Answer these from the forum thread on the %s in the chrome_path variable.
(a) What message does the asker quote for when the %s is left out?
(b) Which command does kindall give as what you would type to open a Web site in Chrome from the command line?
(c) According to the answer that mentions tracing through the source code, what two things can wb.get() expect?

==== EXTRACT PROVIDED ====

0

What does the %s do here at the end of the chrome_path variable? Without it the function can "not locate runnable browser"

import webbrowser as wb
chrome_path = "C:/Program Files (x86)/Google/Chrome/Application/chrome.exe %s"
url = "www.google.com"
wb.get(chrome_path).open(url)
takendarkk
  • 3,347
  • 8
  • 25
  • 37
Evan99w
  • 7
  • 1
  • 6
  • 1
    The URL (well, it's not really a URL) is substituted in in place of the `%s` placeholder, making a command line that will open the URL in the browser. – kindall Mar 19 '19 at 15:45
  • I did read about this substitution on that post but I don't understand what the placeholder is for – Evan99w Mar 19 '19 at 15:49
  • Well, if you were going to open a Web site in Chrome from the command line, you would type e.g. `chrome http://www.google.com/` right? Clearly `webbrowser` is putting together a command line of this sort. – kindall Mar 19 '19 at 15:56

1 Answers1

0

If you trace through the source code it looks like the library can run in two ways here; wb.get() expects either a browser name or a shell command with a %s placeholder.

The browser name can be a human readable name that is configured elsewhere.

Accepting a shell command allows more complicated commands, or for the use of browsers not recognised by the library.

If you give a shell command, the url given when you call .open(url) is substituted for the %s.

==== ENTRIES PROVIDED ====

In -4.352 10.7 -3.894
In -11.42 14.553 -3.942
In -2.268 6.089 -3.835
In -8.974 10.561 -3.57
In -12.308 7.63 -3.495
Te -4.5 2.671 -1.066
Te -6.848 6.671 -1.065
Te -2.269 6.641 -0.95
Te -4.533 10.654 -1.002
Te -11.411 14.591 -1.031
Te -11.452 6.608 -0.898
Te -9.124 10.639 -0.755
Cd -6.809 4.007 -0.122
Cd -4.554 7.991 -0.031

Cd in place of one Te atom (Cd15In14Sb14Te13, charge -4), relaxed in r2SCAN+rVV10:
56
Lattice="-11.5153 3.989 0 -2.3031 11.967 0 -2.3031 -1.3297 -15.1043" pbc="T T T"
Cd -7.029 9.313 -14.236
Te -6.882 6.57 -12.474
Te -9.245 10.655 -12.503
Te -4.605 2.604 -12.352
Te -13.843 10.64 -12.35
Te -4.512 10.666 -12.434
Te -9.208 2.663 -12.314
Te -11.485 6.668 -12.343
Cd -9.117 8.007 -11.356
Cd -6.881 3.989 -11.266
Cd -13.821 7.961 -11.322
Cd -4.658 8.01 -11.324
Cd -11.494 11.935 -11.285
Cd -6.889 11.863 -11.329
Cd -11.512 4.002 -11.226
Sb -9.176 7.976 -8.554
Sb -6.905 3.969 -8.482
Sb -2.317 3.958 -8.524
Sb -4.596 8.022 -8.523
Sb -6.868 11.924 -8.528
Sb -11.546 11.991 -8.504
Sb -11.547 3.955 -8.447
In -9.227 5.316 -7.58
In -4.588 5.363 -7.593
In -11.496 9.304 -7.647
In -9.168 13.252 -7.583
In -2.305 1.335 -7.414
In -6.901 9.293 -7.433
In -13.803 13.279 -7.359
Sb -11.516 9.329 -4.8
Sb -9.256 5.331 -4.733
Sb -4.606 5.348 -4.747
Sb -9.209 13.283 -4.737
Sb -2.326 0.966 -4.576
Sb -6.589 9.471 -4.601
Sb -2.666 9.526 -4.523
In -4.49 2.648 -3.951
In -11.661 6.636 -3.956
In -6.944 6.763 -3.937
In -2.263 6.807 -3.937
In -9.099 10.552 -3.936
In -11.606 14.55 -3.943
In -4.568 10.63 -2.094
Te -4.643 2.777 -1.065
Te -2.312 6.529 -1.055
Te -11.419 6.642 -1.074
Te -9.318 10.695 -1.056
Te -6.968 6.641 -1.049
Te -11.478 14.631 -1.049
Cd -6.708 11.902 -0.684
Cd -4.586 8.208 -0.546
Cd -2.518 11.82 -0.415
Cd -2.228 3.875 -0.063
Cd -9.194 8.06 -0.052
Cd -11.625 11.984 -0.063
Cd -6.936 4.029 -0.011

Cd in place of one Te atom (Cd15In14Sb14Te13, charge -3, atomic moments summing to 0.5 μB), relaxed in r2SCAN+rVV10:
56
Lattice="-11.5153 3.989 0 -2.3031 11.967 0 -2.3031 -1.3297 -15.1043" pbc="T T T"
Cd -6.962 9.368 -14.171
Te -6.884 6.67 -12.523
Te -9.269 10.693 -12.463
Te -4.611 2.645 -12.37
Te -4.501 10.706 -12.422
Te -9.202 2.685 -12.329
Te -11.486 6.69 -12.345
Te -13.833 10.636 -12.342
Cd -6.884 4.023 -11.308
Cd -13.825 7.959 -11.293
Cd -9.145 8.044 -11.344
Cd -4.617 8.045 -11.325
Cd -6.891 11.903 -11.334
Cd -11.524 11.978 -11.261
Cd -11.483 4.042 -11.226
Sb -2.324 3.921 -8.493
Sb -11.537 3.959 -8.452
Sb -6.911 4 -8.516
Sb -9.185 7.975 -8.546
Sb -4.614 8.01 -8.526
Sb -6.889 11.928 -8.531
Sb -11.548 11.982 -8.486
In -6.878 1.316 -7.605
In -9.226 5.322 -7.571
In -4.585 5.351 -7.588
In -11.51 9.29 -7.648
In -2.311 1.279 -7.408
In -6.91 9.297 -7.444
In -13.818 13.277 -7.412
Sb -11.526 9.308 -4.805
Sb -9.213 13.283 -4.755
Sb -9.253 5.325 -4.728
Sb -4.603 5.33 -4.737
Sb -6.588 9.471 -4.611
Sb -2.62 9.5 -4.574
Sb -2.328 0.949 -4.535
In -6.938 6.762 -3.961
In -9.106 10.543 -3.986
In -4.502 2.627 -3.941
In -11.654 6.622 -3.942
In -2.261 6.791 -3.949
In -11.59 14.551 -3.94
In -4.426 10.611 -2.171
Te -4.583 2.612 -1.053
Te -6.975 6.558 -1.067
Te -2.357 6.635 -1.056
Te -11.467 6.698 -1.062
Te -9.328 10.636 -1.093
Te -11.477 14.639 -1.046
Cd -4.732 8.202 -0.522
Cd -6.758 11.727 -0.539
Cd -2.489 11.889 -0.384
Cd -2.28 3.966 -0.078
Cd -11.596 11.997 -0.05
Cd -6.859 3.919 -0.025
Cd -9.179 8.008 -0.047

Cd in place of one Sb atom (Cd15In14Sb13Te14, charge +3), loosely relaxed in r2SCAN+rVV10:
56
Lattice="-11.5153 3.989 0 -2.3031 11.967 0 -2.3031 -1.3297 -15.1043" pbc="T T T"
Cd -4.61 2.653 -15.094
Te -9.208 2.625 -12.354
Te -4.598 2.666 -12.316
Te -11.591 6.61 -12.302
Te -6.847 6.601 -12.328
Te -13.856 10.65 -12.345
Te -9.2 10.705 -12.321
Te -4.588 10.661 -12.333
Cd -9.21 7.971 -12.052
Cd -6.93 3.927 -11.367
Cd -4.595 8.037 -11.359
Cd -11.569 11.943 -11.377
Cd -4.543 0.017 -11.348
Cd -11.461 3.938 -11.338
Cd -13.848 8.036 -11.339
Sb -6.851 4.041 -8.572
Sb -4.576 7.896 -8.571
Sb -11.442 11.979 -8.586
Sb -6.96 12.07 -8.561
Sb -11.525 3.939 -8.548
Sb -2.299 3.955 -8.547
In -2.282 1.31 -7.562
In -13.795 13.222 -7.594
In -6.932 1.409 -7.528
In -9.202 4.986 -7.453
In -4.575 5.3 -7.497
In -6.538 9.544 -7.48
In -11.793 9.484 -7.45
Cd -9.185 7.996 -7.108
Sb -13.823 13.279 -4.76
Sb -2.33 1.312 -4.736
Sb -9.226 5.319 -4.65
Sb -4.598 5.296 -4.688
Sb -6.949 9.296 -4.685
Sb -9.216 13.327 -4.711
Sb -11.541 9.307 -4.64
In -4.593 2.648 -3.784
In -11.56 6.625 -3.79
In -6.877 6.628 -3.788
In -2.338 6.679 -3.768
In -4.567 10.642 -3.816
In -9.229 10.689 -3.791
In -11.531 14.585 -3.789
Te -4.616 2.674 -0.967
Te -11.542 6.635 -0.971
Te -2.288 6.638 -0.955
Te -6.928 6.669 -0.964
Te -9.212 10.635 -0.963
Te -4.634 10.625 -0.986
Te -11.539 14.64 -0.972
Cd -6.921 4.001 -0.032
Cd -9.25 7.968 -0.003
Cd -4.586 7.962 -0.026
Cd -11.505 11.983 -0.022
Cd -6.911 11.993 -0.018
Cd -2.333 11.956 -0.014

In in place of one Te atom (Cd14In15Sb14Te13, charge -3), relaxed in r2SCAN+rVV10:
56
Lattice="-11.5153 3.989 0 -2.3031 11.967 0 -2.3031 -1.3297 -15.1043" pbc="T T T"
Cd -9.247 2.708 -15.087
Te -9.264 10.662 -12.372
Te -4.6 2.598 -12.324
Te -9.209 2.659 -12.292
Te -6.886 6.548 -12.318
Te -11.499 6.663 -12.317
Te -13.846 10.65 -12.333
Te -4.503 10.67 -12.26
Cd -9.137 8.004 -11.371
Cd -13.828 7.978 -11.332
Cd -4.651 7.992 -11.305
Cd -11.503 11.941 -11.276
Cd -6.904 11.867 -11.32
Cd -11.471 4.019 -11.199
Cd -6.879 3.953 -11.243
Sb -9.208 7.963 -8.561
Sb -6.91 3.952 -8.46
Sb -2.324 3.987 -8.534
Sb -4.613 7.991 -8.506
Sb -6.904 11.943 -8.519
Sb -11.537 11.971 -8.493
Sb -11.512 3.985 -8.424
In -4.603 5.341 -7.573
In -11.502 9.295 -7.621
In -2.312 1.347 -7.531
In -9.193 5.33 -7.547
In -6.925 9.293 -7.535
In -13.812 13.281 -7.486
In -9.193 13.257 -7.55
Sb -11.518 9.309 -4.771
Sb -2.313 1.198 -4.7
Sb -9.223 5.309 -4.705
Sb -4.619 5.351 -4.728
Sb -6.805 9.365 -4.703
Sb -9.193 13.284 -4.706
Sb -13.953 13.372 -4.665
In -4.536 2.68 -3.869
In -11.568 6.643 -3.868
In -2.273 6.707 -3.861
In -11.539 14.576 -3.852
In -6.932 6.705 -3.828
In -9.173 10.594 -3.846
In -4.625 10.647 -3.194
Te -4.641 2.801 -1.017
Te -2.331 6.483 -1.011
Te -11.368 6.642 -1.02
Te -6.96 6.659 -0.98
Te -9.339 10.743 -1.001
Te -11.481 14.63 -0.997
In -4.652 10.654 -0.463
Cd -6.891 12.032 -0.213
Cd -4.559 8.028 -0.136
Cd -2.19 3.826 -0.02
Cd -9.172 8.118 -0.015
Cd -2.36 11.916 -0.049
Cd -11.685 11.983 -0.033

In in place of one Te atom (Cd14In15Sb14Te13, charge +2, atomic moments summing to 0.5 μB), relaxed in r2SCAN+rVV10:
56
Lattice="-11.5153 3.989 0 -2.3031 11.967 0 -2.3031 -1.3297 -15.1043" pbc="T T T"
Cd -4.71 10.544 -15.024
Te -9.11 2.65 -12.407
Te -4.503 2.74 -12.411
Te -11.467 6.715 -12.396
Te -6.83 6.732 -12.394
In -5.83 9.939 -12.371
Te -13.702 10.669 -12.425
Te -9.142 10.671 -12.412
Cd -6.821 3.969 -11.307
Cd -13.725 8.03 -11.293
Cd -9.178 8.024 -11.294
Cd -11.49 12.016 -11.257
Cd -4.948 0.36 -11.057
Cd -10.966 4.285 -11.123
Cd -4.431 7.473 -11.026
Sb -11.518 3.98 -8.466
Sb -6.894 4.023 -8.53
Sb -2.292 4.046 -8.531
Sb -9.23 7.956 -8.532
Sb -11.447 11.951 -8.501
Sb -4.588 8.02 -8.376
Sb -6.888 11.994 -8.385
In -2.257 1.416 -7.595
In -9.186 5.322 -7.566
In -4.589 5.322 -7.558
In -11.487 9.304 -7.566
In -6.96 9.302 -7.603
In -13.715 13.287 -7.582
In -6.895 1.394 -7.549
Sb -2.284 1.352 -4.759
Sb -6.929 9.307 -4.774
Sb -9.203 5.332 -4.733
Sb -4.597 5.32 -4.731
Sb -11.503 9.293 -4.727
Sb -13.792 13.305 -4.749
Sb -9.228 13.323 -4.718
In -4.602 10.643 -3.968
In -4.587 2.66 -3.879
In -6.885 6.662 -3.873
In -2.277 6.658 -3.885
In -9.201 10.658 -3.876
In -9.208 2.691 -3.823
In -11.492 6.644 -3.815
Te -4.665 10.597 -1.121
Te -4.626 2.656 -1.036
Te -11.521 6.555 -0.957
Te -2.305 6.62 -1.037
Te -6.923 6.653 -1.029
Te -9.242 10.624 -1.029
Te -11.579 14.659 -0.973
Cd -2.302 3.95 -0.108
Cd -6.929 3.992 -0.105
Cd -9.23 7.959 -0.088
Cd -4.597 7.959 -0.116
Cd -11.538 11.979 -0.124
Cd -6.927 11.955 -0.13

In in place of one Sb atom (Cd14In15Sb13Te14, charge -2), relaxed in r2SCAN+rVV10:
56
Lattice="-11.5153 3.989 0 -2.3031 11.967 0 -2.3031 -1.3297 -15.1043" pbc="T T T"
Cd -9.195 2.628 -15.099
Cd -13.792 2.685 -15.099
Te -4.618 2.687 -12.362
Te -11.546 6.629 -12.355
Te -9.214 2.64 -12.312
Te -6.916 6.653 -12.334
Te -13.815 10.631 -12.334
Te -9.218 10.642 -12.336
Te -4.602 10.644 -12.316
Cd -4.61 0.03 -11.319
Cd -11.507 3.987 -11.272
Cd -6.915 3.997 -11.287
Cd -13.822 7.974 -11.288
Cd -9.244 7.965 -11.33
Cd -4.592 7.965 -11.306
Cd -11.512 11.951 -11.266
Sb -9.201 7.983 -8.563
Sb -6.913 11.946 -8.552
Sb -11.512 3.979 -8.494
Sb -6.917 3.994 -8.507
Sb -2.303 3.981 -8.505
Sb -4.624 7.984 -8.542
Sb -11.51 11.961 -8.489
In -6.874 1.334 -7.581
In -2.312 1.316 -7.585
In -9.208 5.348 -7.575
In -4.594 5.339 -7.587
In -11.487 9.292 -7.575
In -13.824 13.277 -7.573
In -6.906 9.306 -7.506
In -6.913 9.296 -4.78
Sb -2.224 1.278 -4.732
Sb -9.196 5.333 -4.723
Sb -4.658 5.261 -4.737
Sb -11.515 9.386 -4.725
Sb -13.825 13.312 -4.722
Sb -9.221 13.308 -4.73
In -4.536 2.603 -3.918
In -9.205 2.678 -3.895
In -2.353 6.642 -3.931
In -11.487 6.715 -3.915
In -6.886 6.749 -3.87
In -9.09 10.621 -3.893
In -4.689 10.564 -3.862
Te -4.599 2.643 -1.034
Te -6.909 6.601 -0.971
Te -11.515 6.666 -1.033
Te -2.323 6.661 -1.042
Te -9.243 10.664 -0.994
Te -4.567 10.659 -0.967
Te -11.514 14.631 -1.015
Cd -2.304 4.004 -0.045
Cd -9.195 7.994 -0.042
Cd -4.62 7.984 -0.019
Cd -6.907 11.947 -0.021
Cd -11.53 11.967 -0.013

In in place of one Sb atom (Cd14In15Sb13Te14, charge -1, atomic moments summing to 0.6 μB), relaxed in r2SCAN+rVV10:
56
Lattice="-11.5153 3.989 0 -2.3031 11.967 0 -2.3031 -1.3297 -15.1043" pbc="T T T"
Cd -9.189 2.634 -15.101
Cd -13.786 2.697 -15.099
Te -4.613 2.679 -12.359
Te -9.212 2.648 -12.318
Te -11.545 6.63 -12.343
Te -6.915 6.645 -12.335
Te -13.812 10.632 -12.332
Te -9.218 10.644 -12.328
Te -4.597 10.648 -12.322
Cd -4.604 0.022 -11.329
Cd -11.504 3.987 -11.284
Cd -6.907 3.989 -11.295
Cd -13.824 7.975 -11.294
Cd -9.239 7.964 -11.345
Cd -4.592 7.969 -11.336
Cd -11.514 11.961 -11.278
Sb -9.207 7.97 -8.571
Sb -4.614 7.976 -8.569
Sb -6.908 11.94 -8.553
Sb -11.515 3.977 -8.503
Sb -6.914 3.976 -8.508
Sb -2.303 3.984 -8.505
Sb -11.52 11.958 -8.495
In -2.312 1.317 -7.593
In -9.209 5.332 -7.592
In -4.602 5.337 -7.599
In -11.485 9.291 -7.584
In -6.902 9.277 -7.556
In -13.832 13.282 -7.579
In -9.185 13.277 -7.589
In -6.878 9.311 -4.831
Sb -2.25 1.327 -4.744
Sb -9.204 5.285 -4.741
Sb -4.662 5.341 -4.749
Sb -11.5 9.365 -4.732
Sb -9.171 13.241 -4.737
Sb -13.836 13.337 -4.728
In -4.566 2.66 -3.904
In -11.486 6.691 -3.901
In -2.334 6.671 -3.904
In -11.478 14.583 -3.872
In -6.968 6.728 -3.84
In -9.109 10.556 -3.786
In -4.704 10.622 -3.836
Te -4.597 2.657 -1.035
Te -6.914 6.626 -0.973
Te -11.512 6.669 -1.034
Te -2.321 6.659 -1.035
Te -4.564 10.667 -0.964
Te -11.507 14.636 -1.012
Te -9.237 10.671 -0.939
Cd -2.298 4.001 -0.038
Cd -9.206 7.987 -0.021
Cd -4.613 7.993 -0.015
Cd -11.552 11.981 -0.003
Cd -6.886 11.966 -0.008

In in place of one Cd atom (Cd13In15Sb14Te14, charge -1), relaxed in r2SCAN+rVV10:
56
Lattice="-11.5153 3.989 0 -2.3031 11.967 0 -2.3031 -1.3297 -15.1043" pbc="T T T"
In -3.776 -0.479 -14.579
Te -9.142 2.614 -12.39
Te -4.528 2.554 -12.352
Te -11.447 6.602 -12.371
Te -6.832 6.569 -12.344
Te -4.457 10.522 -12.282
Te -13.748 10.577 -12.343
Te -9.117 10.586 -12.338
Cd -11.426 11.926 -11.356
Cd -11.413 3.939 -11.317
Cd -6.815 3.901 -11.339
Cd -13.752 7.899 -11.335
Cd -9.137 7.91 -11.343
Cd -4.525 7.889 -11.272
Cd -6.743 11.836 -11.211
Sb -9.193 7.931 -8.555
Sb -11.484 11.955 -8.568
Sb -11.497 3.981 -8.525
Sb -6.881 3.953 -8.549
Sb -2.282 3.955 -8.537
Sb -4.6 7.945 -8.491
Sb -6.89 11.952 -8.442
In -11.477 9.299 -7.653
In -6.897 1.322 -7.573
In -9.17 5.281 -7.607
In -4.575 5.29 -7.603
In -6.91 9.274 -7.59
In -13.778 13.28 -7.635
In -2.262 1.32 -7.535
Sb -9.201 5.277 -4.763
Sb -11.508 9.335 -4.809
Sb -6.949 9.295 -4.756
Sb -13.782 13.307 -4.786
Sb -2.275 1.322 -4.685
Sb -4.606 5.307 -4.75
Sb -9.235 13.332 -4.717
In -6.908 6.637 -3.851
In -11.449 6.697 -3.882
In -2.293 6.667 -3.887
In -4.602 10.583 -3.883
In -4.586 2.659 -3.816
In -9.215 10.672 -3.83
In -11.518 14.63 -3.694
Te -11.334 6.823 -1.093
Te -4.699 10.385 -1.093
Te -4.663 2.74 -0.976
Te -6.951 6.586 -1.007
Te -2.232 6.643 -1.042
Te -9.262 10.829 -0.991
Te -11.911 14.831 -0.909
Cd -7.145 3.903 -0.078
Cd -2.227 3.989 -0.072
Cd -9.108 8.192 -0.052
Cd -6.839 11.992 -0.065
Cd -4.595 7.771 -0.028
Cd -11.598 12.212 -0.014

In in place of one Cd atom (Cd31In33Sb32Te32, charge +1), relaxed in r2SCAN+rVV10:
128
Lattice="-18.4244 0 0 -9.2122 -15.956 0 -9.2122 5.3187 15.1043" pbc="T T T"
Cd -0.002 -0.003 -0.001
Te -25.33 -11.983 2.775
Te -20.71 -11.97 2.784
Te -16.143 -11.969 2.786
Te -11.529 -11.979 2.774
Te -23.048 -7.994 2.766
Te -18.435 -8.006 2.782
Te -13.823 -7.981 2.766
Te -9.221 -7.989 2.775
Te -20.727 -4.014 2.778
Te -16.135 -4.003 2.773
Te -11.523 -3.994 2.774
Te -6.91 -3.999 2.774
Te -18.43 -0.012 2.777
Te -13.821 0 2.773
Te -9.214 -0.015 2.765
Te -4.609 -0.003 2.774
Cd -27.64 -10.644 3.794
Cd -23.055 -10.627 3.814
In -18.427 -10.643 3.839
Cd -13.797 -10.613 3.811
Cd -25.349 -6.651 3.796
Cd -20.779 -6.659 3.814
Cd -16.097 -6.647 3.811
Cd -11.513 -6.647 3.796
Cd -23.032 -2.669 3.794
Cd -18.432 -2.666 3.799
Cd -13.824 -2.664 3.793
Cd -9.214 -2.676 3.795
Cd -20.727 1.323 3.799
Cd -16.128 1.319 3.799
Cd -11.504 1.287 3.81
Cd -6.919 1.284 3.811
Sb -23.041 -10.655 6.591
Sb -13.808 -10.652 6.589
Sb -27.635 -10.647 6.582
Sb -25.334 -6.652 6.582
Sb -11.517 -6.651 6.582
Sb -20.725 -6.637 6.59
Sb -16.129 -6.634 6.588
Sb -23.026 -2.66 6.582
Sb -18.427 -2.655 6.583
Sb -13.824 -2.658 6.581
Sb -9.212 -2.663 6.582
Sb -20.722 1.324 6.584
Sb -16.128 1.323 6.584
Sb -11.533 1.321 6.588
Sb -6.895 1.323 6.588
Sb -18.426 -10.644 6.651
In -27.638 -13.304 7.504
In -13.805 -13.31 7.509
In -25.344 -9.309 7.503
In -20.778 -9.285 7.508
In -16.073 -9.282 7.503
In -11.504 -9.308 7.502
In -23.042 -5.317 7.504
In -18.429 -5.305 7.51
In -13.811 -5.315 7.501
In -9.214 -5.324 7.498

====

> _SOLUTION_
(a) "not locate runnable browser"
(b) `chrome http://www.google.com/`
(c) Either a browser name or a shell command with a %s placeholder.